GOAL OF THE EXERCISE: The lines to repeat are those below from the one containing "colour CIELAB (C*): 4" down to the one containing "field gradient Vzz (Zn): -1.60 ×10²¹ V/m²", both included; reproduce them exactly and nothing else.

EXTRACTED DATA:
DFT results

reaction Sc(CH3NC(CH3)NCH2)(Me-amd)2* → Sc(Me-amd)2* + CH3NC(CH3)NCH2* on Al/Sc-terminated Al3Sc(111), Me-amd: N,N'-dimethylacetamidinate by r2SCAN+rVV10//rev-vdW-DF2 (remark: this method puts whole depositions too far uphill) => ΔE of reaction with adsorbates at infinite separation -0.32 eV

==

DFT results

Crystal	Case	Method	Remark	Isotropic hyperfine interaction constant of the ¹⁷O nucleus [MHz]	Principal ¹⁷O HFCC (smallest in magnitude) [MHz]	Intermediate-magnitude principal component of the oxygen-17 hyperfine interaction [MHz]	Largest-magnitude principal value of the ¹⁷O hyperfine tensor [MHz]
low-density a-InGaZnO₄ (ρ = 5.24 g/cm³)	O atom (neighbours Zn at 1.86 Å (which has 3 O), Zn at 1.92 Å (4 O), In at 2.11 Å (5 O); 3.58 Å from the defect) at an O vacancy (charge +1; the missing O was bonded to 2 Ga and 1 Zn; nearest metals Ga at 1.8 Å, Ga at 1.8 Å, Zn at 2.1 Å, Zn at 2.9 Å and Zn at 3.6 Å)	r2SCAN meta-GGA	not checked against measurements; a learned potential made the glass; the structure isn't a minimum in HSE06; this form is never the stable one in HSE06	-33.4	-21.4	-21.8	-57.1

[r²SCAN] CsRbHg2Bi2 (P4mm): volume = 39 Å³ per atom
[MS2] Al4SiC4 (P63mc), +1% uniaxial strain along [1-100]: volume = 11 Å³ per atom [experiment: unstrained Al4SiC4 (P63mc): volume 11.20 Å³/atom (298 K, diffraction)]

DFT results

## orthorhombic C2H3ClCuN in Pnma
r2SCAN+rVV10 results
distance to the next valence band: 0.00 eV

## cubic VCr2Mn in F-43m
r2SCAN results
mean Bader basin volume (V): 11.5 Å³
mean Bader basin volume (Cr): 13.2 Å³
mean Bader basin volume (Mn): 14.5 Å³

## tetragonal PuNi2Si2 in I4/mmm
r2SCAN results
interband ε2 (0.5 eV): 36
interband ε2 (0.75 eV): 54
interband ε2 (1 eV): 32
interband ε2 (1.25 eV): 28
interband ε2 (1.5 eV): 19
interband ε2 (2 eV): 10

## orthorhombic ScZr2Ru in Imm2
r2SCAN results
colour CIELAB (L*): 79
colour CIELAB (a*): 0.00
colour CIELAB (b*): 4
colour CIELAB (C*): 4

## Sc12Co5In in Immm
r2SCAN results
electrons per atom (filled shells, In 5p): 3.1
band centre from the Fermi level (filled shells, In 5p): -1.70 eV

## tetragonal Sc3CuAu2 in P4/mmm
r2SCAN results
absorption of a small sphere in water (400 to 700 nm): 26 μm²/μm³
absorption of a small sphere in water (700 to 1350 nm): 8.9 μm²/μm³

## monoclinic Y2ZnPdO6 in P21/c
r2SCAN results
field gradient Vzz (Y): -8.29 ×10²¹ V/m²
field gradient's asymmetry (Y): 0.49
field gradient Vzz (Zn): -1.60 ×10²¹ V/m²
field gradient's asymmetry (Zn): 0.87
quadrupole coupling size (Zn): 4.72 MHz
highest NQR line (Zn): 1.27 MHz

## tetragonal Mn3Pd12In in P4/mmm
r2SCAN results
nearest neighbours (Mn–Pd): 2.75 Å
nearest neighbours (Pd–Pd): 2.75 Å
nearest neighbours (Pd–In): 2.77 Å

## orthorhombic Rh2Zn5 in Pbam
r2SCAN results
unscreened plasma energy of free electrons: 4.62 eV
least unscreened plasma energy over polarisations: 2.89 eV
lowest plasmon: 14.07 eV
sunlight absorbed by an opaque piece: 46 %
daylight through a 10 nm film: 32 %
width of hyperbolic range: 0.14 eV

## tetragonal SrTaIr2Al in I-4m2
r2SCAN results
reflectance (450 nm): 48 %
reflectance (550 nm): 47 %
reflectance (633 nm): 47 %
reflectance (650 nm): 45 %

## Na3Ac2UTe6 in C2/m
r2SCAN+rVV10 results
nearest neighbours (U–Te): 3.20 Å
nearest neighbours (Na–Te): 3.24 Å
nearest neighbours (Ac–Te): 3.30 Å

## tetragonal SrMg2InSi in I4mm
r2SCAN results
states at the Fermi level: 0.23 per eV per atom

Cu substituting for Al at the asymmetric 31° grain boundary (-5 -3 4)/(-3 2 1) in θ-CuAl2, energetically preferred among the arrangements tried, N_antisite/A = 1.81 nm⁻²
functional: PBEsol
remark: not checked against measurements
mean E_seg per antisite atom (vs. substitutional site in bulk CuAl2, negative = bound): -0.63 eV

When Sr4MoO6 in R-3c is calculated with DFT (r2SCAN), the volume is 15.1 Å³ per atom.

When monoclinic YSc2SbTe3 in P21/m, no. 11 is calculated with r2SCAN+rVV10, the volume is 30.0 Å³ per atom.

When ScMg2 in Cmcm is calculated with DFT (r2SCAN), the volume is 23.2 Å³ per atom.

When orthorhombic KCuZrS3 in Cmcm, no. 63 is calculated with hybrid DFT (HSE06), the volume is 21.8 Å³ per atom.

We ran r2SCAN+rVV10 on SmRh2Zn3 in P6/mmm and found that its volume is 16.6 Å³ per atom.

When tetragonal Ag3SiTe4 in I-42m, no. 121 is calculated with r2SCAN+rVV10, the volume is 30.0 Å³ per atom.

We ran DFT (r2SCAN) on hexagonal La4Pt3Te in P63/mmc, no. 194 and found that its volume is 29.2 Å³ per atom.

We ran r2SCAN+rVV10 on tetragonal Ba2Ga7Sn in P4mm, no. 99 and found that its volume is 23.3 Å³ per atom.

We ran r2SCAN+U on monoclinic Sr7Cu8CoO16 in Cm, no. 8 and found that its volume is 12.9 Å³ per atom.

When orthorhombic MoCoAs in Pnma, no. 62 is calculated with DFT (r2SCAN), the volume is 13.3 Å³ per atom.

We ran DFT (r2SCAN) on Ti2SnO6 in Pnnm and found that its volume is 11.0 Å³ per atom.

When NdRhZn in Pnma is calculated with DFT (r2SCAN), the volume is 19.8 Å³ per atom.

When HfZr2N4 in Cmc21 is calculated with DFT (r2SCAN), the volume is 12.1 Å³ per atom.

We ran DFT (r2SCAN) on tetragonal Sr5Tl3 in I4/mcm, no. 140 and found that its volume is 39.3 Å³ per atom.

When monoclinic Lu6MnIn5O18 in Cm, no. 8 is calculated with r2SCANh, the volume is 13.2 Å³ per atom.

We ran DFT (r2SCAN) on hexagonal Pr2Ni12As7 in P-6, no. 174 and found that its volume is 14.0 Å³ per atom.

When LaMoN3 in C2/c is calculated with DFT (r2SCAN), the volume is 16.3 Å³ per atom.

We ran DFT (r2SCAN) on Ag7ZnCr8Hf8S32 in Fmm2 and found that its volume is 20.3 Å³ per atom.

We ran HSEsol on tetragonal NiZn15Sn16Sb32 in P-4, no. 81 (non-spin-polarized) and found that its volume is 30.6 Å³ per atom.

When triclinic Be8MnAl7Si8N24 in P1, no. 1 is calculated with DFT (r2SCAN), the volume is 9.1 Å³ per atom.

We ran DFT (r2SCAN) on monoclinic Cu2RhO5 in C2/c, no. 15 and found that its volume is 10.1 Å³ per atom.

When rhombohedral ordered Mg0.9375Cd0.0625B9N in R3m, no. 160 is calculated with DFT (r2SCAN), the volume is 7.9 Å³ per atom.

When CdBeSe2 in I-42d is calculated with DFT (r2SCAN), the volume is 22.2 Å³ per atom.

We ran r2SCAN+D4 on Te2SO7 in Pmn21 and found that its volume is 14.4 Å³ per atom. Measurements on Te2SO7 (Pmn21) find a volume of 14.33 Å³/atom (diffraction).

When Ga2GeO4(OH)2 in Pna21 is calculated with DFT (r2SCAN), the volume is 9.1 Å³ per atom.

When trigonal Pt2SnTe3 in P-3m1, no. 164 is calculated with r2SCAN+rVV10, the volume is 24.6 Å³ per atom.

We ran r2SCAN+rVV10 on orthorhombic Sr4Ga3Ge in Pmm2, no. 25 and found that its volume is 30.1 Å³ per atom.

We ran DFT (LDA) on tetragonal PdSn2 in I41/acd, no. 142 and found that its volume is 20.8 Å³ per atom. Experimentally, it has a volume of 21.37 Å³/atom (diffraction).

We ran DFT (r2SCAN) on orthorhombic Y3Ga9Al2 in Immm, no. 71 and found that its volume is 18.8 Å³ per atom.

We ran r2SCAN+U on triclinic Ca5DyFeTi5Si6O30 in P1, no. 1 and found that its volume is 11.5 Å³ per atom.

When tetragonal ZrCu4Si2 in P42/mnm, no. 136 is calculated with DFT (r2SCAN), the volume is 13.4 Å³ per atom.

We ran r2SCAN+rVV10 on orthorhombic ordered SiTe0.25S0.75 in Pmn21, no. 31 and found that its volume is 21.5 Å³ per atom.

* * *

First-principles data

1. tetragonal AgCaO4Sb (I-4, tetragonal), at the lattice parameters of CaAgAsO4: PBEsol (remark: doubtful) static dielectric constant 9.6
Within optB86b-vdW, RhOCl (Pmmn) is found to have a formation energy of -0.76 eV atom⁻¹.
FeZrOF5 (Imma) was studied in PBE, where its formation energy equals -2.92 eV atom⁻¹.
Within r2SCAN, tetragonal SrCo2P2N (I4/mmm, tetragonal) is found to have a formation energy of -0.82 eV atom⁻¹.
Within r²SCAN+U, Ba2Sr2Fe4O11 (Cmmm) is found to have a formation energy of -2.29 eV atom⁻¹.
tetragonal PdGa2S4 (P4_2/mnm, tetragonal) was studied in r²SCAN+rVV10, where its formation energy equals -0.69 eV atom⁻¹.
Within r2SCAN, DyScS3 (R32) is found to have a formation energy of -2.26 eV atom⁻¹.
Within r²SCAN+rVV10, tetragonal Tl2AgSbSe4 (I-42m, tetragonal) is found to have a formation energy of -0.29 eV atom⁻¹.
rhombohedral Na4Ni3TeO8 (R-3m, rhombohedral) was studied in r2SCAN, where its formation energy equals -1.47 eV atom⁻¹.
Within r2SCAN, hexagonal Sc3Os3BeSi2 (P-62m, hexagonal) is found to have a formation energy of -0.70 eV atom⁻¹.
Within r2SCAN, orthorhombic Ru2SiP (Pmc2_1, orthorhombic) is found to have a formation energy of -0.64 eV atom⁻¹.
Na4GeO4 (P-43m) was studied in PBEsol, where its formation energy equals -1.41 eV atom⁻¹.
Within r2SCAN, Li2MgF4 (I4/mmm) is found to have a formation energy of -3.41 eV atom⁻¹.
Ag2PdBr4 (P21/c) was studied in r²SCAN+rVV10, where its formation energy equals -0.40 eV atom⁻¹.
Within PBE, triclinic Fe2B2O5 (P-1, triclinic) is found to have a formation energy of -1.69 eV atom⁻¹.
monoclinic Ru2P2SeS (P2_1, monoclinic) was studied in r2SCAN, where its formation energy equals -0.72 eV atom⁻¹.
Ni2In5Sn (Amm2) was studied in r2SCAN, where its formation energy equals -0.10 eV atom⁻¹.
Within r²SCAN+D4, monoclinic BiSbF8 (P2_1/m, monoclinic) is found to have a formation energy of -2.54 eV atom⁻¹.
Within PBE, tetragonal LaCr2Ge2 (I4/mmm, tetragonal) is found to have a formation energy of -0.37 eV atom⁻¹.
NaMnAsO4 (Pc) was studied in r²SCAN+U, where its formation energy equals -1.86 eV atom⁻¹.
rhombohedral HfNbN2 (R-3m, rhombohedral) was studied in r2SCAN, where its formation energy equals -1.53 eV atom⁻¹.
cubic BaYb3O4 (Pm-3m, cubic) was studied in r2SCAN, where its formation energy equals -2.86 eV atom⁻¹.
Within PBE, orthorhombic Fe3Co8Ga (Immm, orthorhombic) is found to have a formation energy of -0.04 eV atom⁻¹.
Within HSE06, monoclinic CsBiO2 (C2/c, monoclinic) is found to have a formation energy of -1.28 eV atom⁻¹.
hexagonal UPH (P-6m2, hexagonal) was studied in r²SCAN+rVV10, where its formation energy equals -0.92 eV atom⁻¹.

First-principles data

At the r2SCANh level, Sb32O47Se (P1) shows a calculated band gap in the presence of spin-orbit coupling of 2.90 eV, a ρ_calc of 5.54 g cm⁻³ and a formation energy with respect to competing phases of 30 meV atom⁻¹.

FINAL ANSWER:
colour CIELAB (C*): 4

## Sc12Co5In in Immm
r2SCAN results
electrons per atom (filled shells, In 5p): 3.1
band centre from the Fermi level (filled shells, In 5p): -1.70 eV

## tetragonal Sc3CuAu2 in P4/mmm
r2SCAN results
absorption of a small sphere in water (400 to 700 nm): 26 μm²/μm³
absorption of a small sphere in water (700 to 1350 nm): 8.9 μm²/μm³

## monoclinic Y2ZnPdO6 in P21/c
r2SCAN results
field gradient Vzz (Y): -8.29 ×10²¹ V/m²
field gradient's asymmetry (Y): 0.49
field gradient Vzz (Zn): -1.60 ×10²¹ V/m²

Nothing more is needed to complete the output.